Former mayor Rick Northcott elected president of auditorium association
Agreement over a new operating contract continues to elude the Winthrop Auditorium Association and the Town of Winthrop, but the association’s newly elected president is confident that an accord can be reached.
At the association’s monthly membership meeting on Monday (June 4), where the long impasse between the town and nonprofit association was the major topic of discussion, Rick Northcott was elected president of the organization’s board. After the membership meeting, Northcott said he would reach out to Winthrop Mayor Sally Ranzau to “see if we can get it straightened out.”
The new association president has some meaningful experience in how the town operates. The most-recent Winthrop mayor before Ranzau’s election last November was Rick Northcott, who also served a dozen years on the Town Council before his retirement. Northcott succeeds Robert Stone as president of the association’s board of directors.
Perhaps a mayor-to-former mayor connection will help the two sides clear the last few hurdles that appear to remain. In an interview on Tuesday (June 5), Ranzau greeted the news of Northcott’s election with optimism. “I’m very willing to work with Rick Northcott,” the mayor said.
At Monday’s meeting, Bruce Herron — one of three auditorium association members who has represented the association in its negotiations with the town — said a major point of contention is over potential liability for any cost overruns that might occur during the barn’s operations.
In January, the association’s board of directors proposed a new five-year agreement to continue operating the popular building for the town, to replace the previous 25-year agreement that has expired. The town and auditorium association are currently operating under a temporary agreement that has been in place since May 2017.
Progress, then not
In April, Ranzau reported to the council that it appeared progress had made on an agreement. But after another meeting between representatives from the association and Town Council, Ranzau said negotiations had stalled again.

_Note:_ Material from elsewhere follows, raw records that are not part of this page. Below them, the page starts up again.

monoclinic Cs₄AuHCl₂ in P2/m / ML-r2SCAN+rVV10 / hole mass 4.0 m_e
film of FeNi₃(100) on LaSF(001), coincidence cell 2 / ML-r2SCAN+rVV10 (remark: this method failed a lab check) / work of separation 2.01 J/m²
Cu2AlBS4 in I-4, Mg on Al's site / ML-r2SCAN with HSE06 band edges (remark: further charges may be stable) / transition level above valence band (0/-1) 0.27 eV
rhombohedral AlSiTe₃ in R3̄, neutral Vac_{Te}, Te-rich / ML-r2SCAN+rVV10 / formation energy 1.91 eV
trigonal NaMgHgSbTe in P3m1 / ML-r2SCAN+rVV10 / shear modulus 15.8 GPa
hexagonal RaReH₉ in P6₃/mmc / ML-DFT-HSE06 / electronic permittivity 3.41
F-43m GaAs(100) on P63mc CdSe(11-20) / ML-r2SCAN+rVV10 with HSE06 band edges / valence offset (film less substrate) 0.88 eV
LiTi2N3 in P-3m1, neutral N vacancy, N-rich / ML-DFT-r2SCAN / formation energy 2.20 eV
monoclinic ScTaTi₄Ga₄Fe₂ in Pm / ML-DFT-r2SCAN / formation energy -0.38 eV/atom
MgSb2TeSe2S in Pnma, (101) surface / ML-r2SCAN+rVV10 / ionization energy 5.27 eV
monoclinic BaCaHf₄Zr₂P₆O₂₉ in P2₁/c / ML-DFT-r2SCAN (remark: without LO-TO splitting) / highest zone-center phonon frequency 1187 cm-1
RbErBeCl6 in P21 / ML-r2SCAN+rVV10 (remark: without LO-TO splitting) / highest zone-center phonon frequency 626 cm-1
monoclinic Sm₂Cr₂BSeS₆ in C2, pair of S_Sm and Sm_S antisite defects, charge: 0 / ML-DFT-r2SCAN / energy to exchange two nearby atoms 5.22 eV
Au(001)/rock salt-type TiN(001) / ML-r2SCAN+rVV10 (remark: this method failed a lab check) / work of separation 1.80 J/m²
amorphous SiO₂/HfO₂ interface modified by an oxide layer of 75 at.% Ge and 25 at.% Eu on a cation basis / ML-DFT-r2SCAN (remark: a learned potential made the glass; this method failed a lab check; the HfO2 is largely crystalline) / threshold shift -0.176 V
orthorhombic YZrNi₂ in Amm2, (111) face / ML-DFT-PBEsol / work function 3.56 eV
film of Ga₂Te₅(100) on NiAl(110) / ML-r2SCAN+rVV10 (remark: this method failed a lab check) / work of separation 1.11 J/m²
rhombohedral Li₄BaAs₂ in R3̄m, (0001) face / ML-r2SCAN+rVV10 / ionization energy 3.09 eV
LaIr2Mg in Pnma / ML-DFT-r2SCAN / shear modulus 37.1 GPa
LaGa4Si5Pd17 in Amm2 / ML-DFT-r2SCAN / shear modulus 49.0 GPa
Y3Zn2AgPt13W in Amm2 / ML-DFT-r2SCAN / plasma frequency 3.11 eV
a-Si₃₅.₅Al₁.₉O₄₀.₁N₂₂.₅ / ML-DFT-HSE06 (remark: a learned potential made the glass) / estimated gap with tail states 4.69 eV
Zr2AuAlSb2 in I-42d, (110) surface / ML-DFT-r2SCAN / ionization energy 4.50 eV
amorphous zinc-selenium-sulfur (5 at.% Zn, 75 at.% Se and 20 at.% S) / ML-r2SCAN with HSE06's shift (remark: a learned potential made the glass; this method failed a lab check) / estimated Tauc gap 1.52 eV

Subsequently, the barn association asserted in a letter to the council that the town was not proposing enough funding for the association to successfully operate the barn, and the town was also attempting to shift responsibility for any losses to the association.
“It is the town’s failure to recognize the material shift in risk and responsibility from the 1992 lease to the Town’s new proposal that is the reason we cannot move forward,” the association concluded in its letter.
As it stands, the association and the town each has a proposal on the table. Each proposal has been reviewed by attorneys — Scott DeTro for the town, and Sandy Mackie for the association.
At Monday’s association membership meeting, Herron said that the association’s initial proposal to the town, earlier this year, was rejected because of some technical inaccuracies which have since been corrected, and other problematic wording.
“We accepted the town’s recommendations for changes in the wording,” Herron said. “We thought we were on track for an agreement. We were confident.”
Then the association received the town’s initial proposal, which was referred to Mackie — who advised against signing the agreement for various reasons including insufficient funding for the barn’s operation, Herron said. That’s when things were stymied.
“We provided a written explanation [the letter referenced earlier] as to why we couldn’t accept the [town’s] proposal,” Herron said Monday. He pointed out that “every written document we sent to the town has had [association] board review and approval, and a formal legal review.”
Herron noted that the contract issue has not been formally discussed by the Town Council. The topic was, however, listed on the council’s agenda as a discussion item for its Wednesday (June 6) meeting. Ranzau said she hoped to touch bases with Northcott before that meeting.
Herron said the association’s biggest concern is that the organization, and possibly members of its board of directors, would bear financial responsibility for any losses the nonprofit association incurs in operating the barn. That’s a change from the previous agreement, he said. There is also some uncertainty about how staffing for the barn’s operation would be provided for, Herron said. And then there’s the issue of how much money the town is willing to provide to support the barn’s operations.
In sum, Herron said, the town’s proposal “decreases funding, increases costs and puts more responsibility on the Winthrop Auditorium Association.”
Ranzau said the town’s proposed agreement “doesn’t increase their liability but does increase their responsibility.” She said the town is willing to negotiate on the “stipend” figure that Winthrop’s proposal includes. Ranzau said the town’s figure is based on previous years’ experience.
Herron also noted that the barn is in a much more competitive marketplace than it was a few years ago because other meeting and activity venues have opened around the valley.
Association members talked about the possibility of mediation to reach an agreement at Monday’s meeting. Herron said the association’s leaders have discussed simply breaking off from the agreement, which either side can do, but decided to stick with the process.
“We just want to run the barn like we have,” Herron said. “We all want the same thing — to keep the barn working and viable.”
Ranzau has said that the town is also seeking to protect its interests in the community facility, something Northcott understands. During the membership meeting, Northcott said “I see both sides of it, and that’s the quandary.”
“We’re looking forward to actually working with someone,” Ranzau said Tuesday.